Anxious faces, nervous chatter, hands gripping shiny new musical instruments just tightly enough so as not to drop them, but not so tightly that they would bend. So, how tight is that?

They filled four hallways leading toward one central gymnasium where volunteers had set up chairs earlier that day. Half of the chairs faced the other half. On one side of the gym would be family and friends and, on the other, first-time musicians and the volunteer musicians who had coached them just minutes earlier.

They had heard about this moment.

Everyone knows about Squeak & Squawk.

It is the night that first-year band students from F.H. Collins and Porter Creek Secondary Schools and Jack Hulland and from Whitehorse Elementary Schools receive their chosen instruments and get to play them as part of a band.

But, first, they need to go to one of 16 classrooms spread throughout the school to learn how to clean and care for them, how to assemble them and, finally, how to make music.

If it is a squeak, that’s fine.

If it is a squawk, hey, who cares? This is Squeak & Squawk.

Leading them are members of the All-City Band and the Senior Band. Volunteers, all of them, and most of them remember sitting in that gymnasium surrounded by “instruments of noise” of all shape and manner and unknown names.

But look at them now.

Yes, look at them now. They have spent hundreds of hours practising with their instruments and have performed for audiences in Whitehorse and elsewhere on field trips.

Nice people, all of them, flush with the responsibility of igniting the same passion they feel for their instruments in another … or, at least, a tolerance for the foibles and challenges these instruments inflict and demand, respectively.

“Teachers don’t have time for this,” says a veteran of the concert band, Kim Friedenberg. “So we run them through it … the do’s and the don’ts.

“This will give them a two or three-week head start.”

Along with Ben Logan, the two of them showed some students the baritone (a small version of a tuba) and how to hold their mouths to play the first three notes they were about to learn.

Austin Stadel was one of those students. He said he originally picked the trumpet, but the mouthpiece just wasn’t something he could get comfortable with.

“This is exciting,” he says. “The mouth feel is funny, my lips are tingling from blowing.

“It’s going to be fun.”

Then comes the instruction: “What position is C?” asks Friedenberg. “Good. Now, D? Good job. OK, start with the slide in the first position.”

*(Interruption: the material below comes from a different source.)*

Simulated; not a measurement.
{"formula": "Hf4TaN4", "space_group": "I4/m", "property": "orbital make-up of the electronic states", "method": {"name": "r²SCAN, with Löwdin's projections of the states", "program": "our DFT code", "known_error": "In our tests on 61 crystals, our DFT code and VASP agreed within 0.05 eV on a centre and 1 point on a share nine times in ten, but another choice of orbitals often changes a share by 10 to 60% of itself, and typically moves a centre by 0.1 eV, or by 0.3 for an early metal's d and 0.7 for a metal's p."}, "notes": ["Our DFT code projects the states on free atoms' orbitals, made orthogonal by Löwdin's method, and our own script averages over energy, so counts and shares are approximate.", "A shell's centre is the mean energy of the middle 80% of its filled states, over all its element's atoms, and its marks are the means around their 10% and 90% points. Its count includes its share of the bonds, so a formally empty shell has one too.", "What a shell has below the lowest energy that is counted, as in the 2s bands of N, O and F, is left out, so its count can be short.", "Energies are from the Fermi level, and states are counted down to −12 eV. A shell may have gaps between its marks, so its centre is a mean and needn't be a level. Weight in a distant band can pull a mark far out, and the centre too.", "Densities of states are of both spins, and are converged to about 5%, except beside narrow peaks and in dips. Those at the Fermi level are averaged over about 0.1 eV, so beside a steep edge they take in its tail.", "The rest of the states lies in shells that aren't named, such as most elements' outer s, or in no orbital, as between the atoms. Most metals' empty p shells aren't projected on, so their neighbours' counts and shares take in part of that weight.", "These states are calculated without spin–orbit coupling, which would split Hf 5d and Ta 5d."], "values": {"filled_shells": {"Hf 5d": {"electrons_per_atom": 2.5, "centre_eV": -3.9, "lower_mark_eV": -7.2, "upper_mark_eV": -0.6}, "Ta 5d": {"electrons_per_atom": 3.6, "centre_eV": -2.73, "lower_mark_eV": -6.6, "upper_mark_eV": -0.4}, "N 2p": {"electrons_per_atom": 4.1, "centre_eV": -5.76, "lower_mark_eV": -7.5, "upper_mark_eV": -3.9}}, "states_at_the_fermi_level_per_eV_per_atom": 0.27, "mean_states_per_eV_per_atom_in_ranges_from_the_fermi_level": {"−1.5 to 0 eV": 0.36, "−0.3 to 0 eV": 0.29, "0 to 0.3 eV": 0.23, "0 to 1.5 eV": 0.3}, "shares_at_the_fermi_level_percent": {"Hf 5d": 52, "Ta 5d": 28, "N 2p": 14, "the rest": 5}, "states_at_the_fermi_level_per_eV_per_atom_of_its_element": {"Hf 5d": 0.32, "Ta 5d": 0.68, "N 2p": 0.088}}, "structure": {"cell": {"a": 7.022, "c": 4.562}, "sites": [["Hf", "8h", 0.2009, 0.4005, 0], ["Ta", "2a", 0, 0, 0], ["N", "8h", 0.0981, 0.699, 0]], "relaxed_in": "r²SCAN", "starting_structure": "a calculated one from the Alexandria database"}, "ground_state": {"method": "r²SCAN", "program": "our DFT code", "energy_above_hull_meV_per_atom": 74, "magnetic_order": "none"}, "notes_on_the_results": {"notes": ["Within 1.5 eV of the Fermi level the density of states, per eV and atom and averaged over about 0.1 eV, is highest (0.52) at the upper end of that range. Within 1.5 eV of the Fermi level it is lowest (0.20) at +0.35 eV."]}, "run_times": {"this_property": ["Our DFT code, r²SCAN single point with density of states (9 atoms, 9×9×9 k-mesh, 17×17×17 k-mesh for the density of states): 35 s on 16 vCPUs (AMD EPYC)."]}}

The room fills with noise.

“We are going to try this one more time.”

They work at it until they perform a passable rendition of Three Of A Kind, a song that has only three notes.

“That’s really good,” says Friedenberg. “That’s the best one.

“We’ll do it three more times and then get you guys to the gym for your first mini-concert.”

Down the hall, there are three boys lined up at snare drums and another at a xylophone. They dutifully tap the drums with drumsticks at a slow beat.

They look like caged animals, wanting to let loose on the drum … no, on a wall of drums in front of an adoring and raucous crowd.

“Left, right, left, right,” chants Breanne Leschert, a Grade 11 student at F.H. Collins. She is tapping two drumsticks together.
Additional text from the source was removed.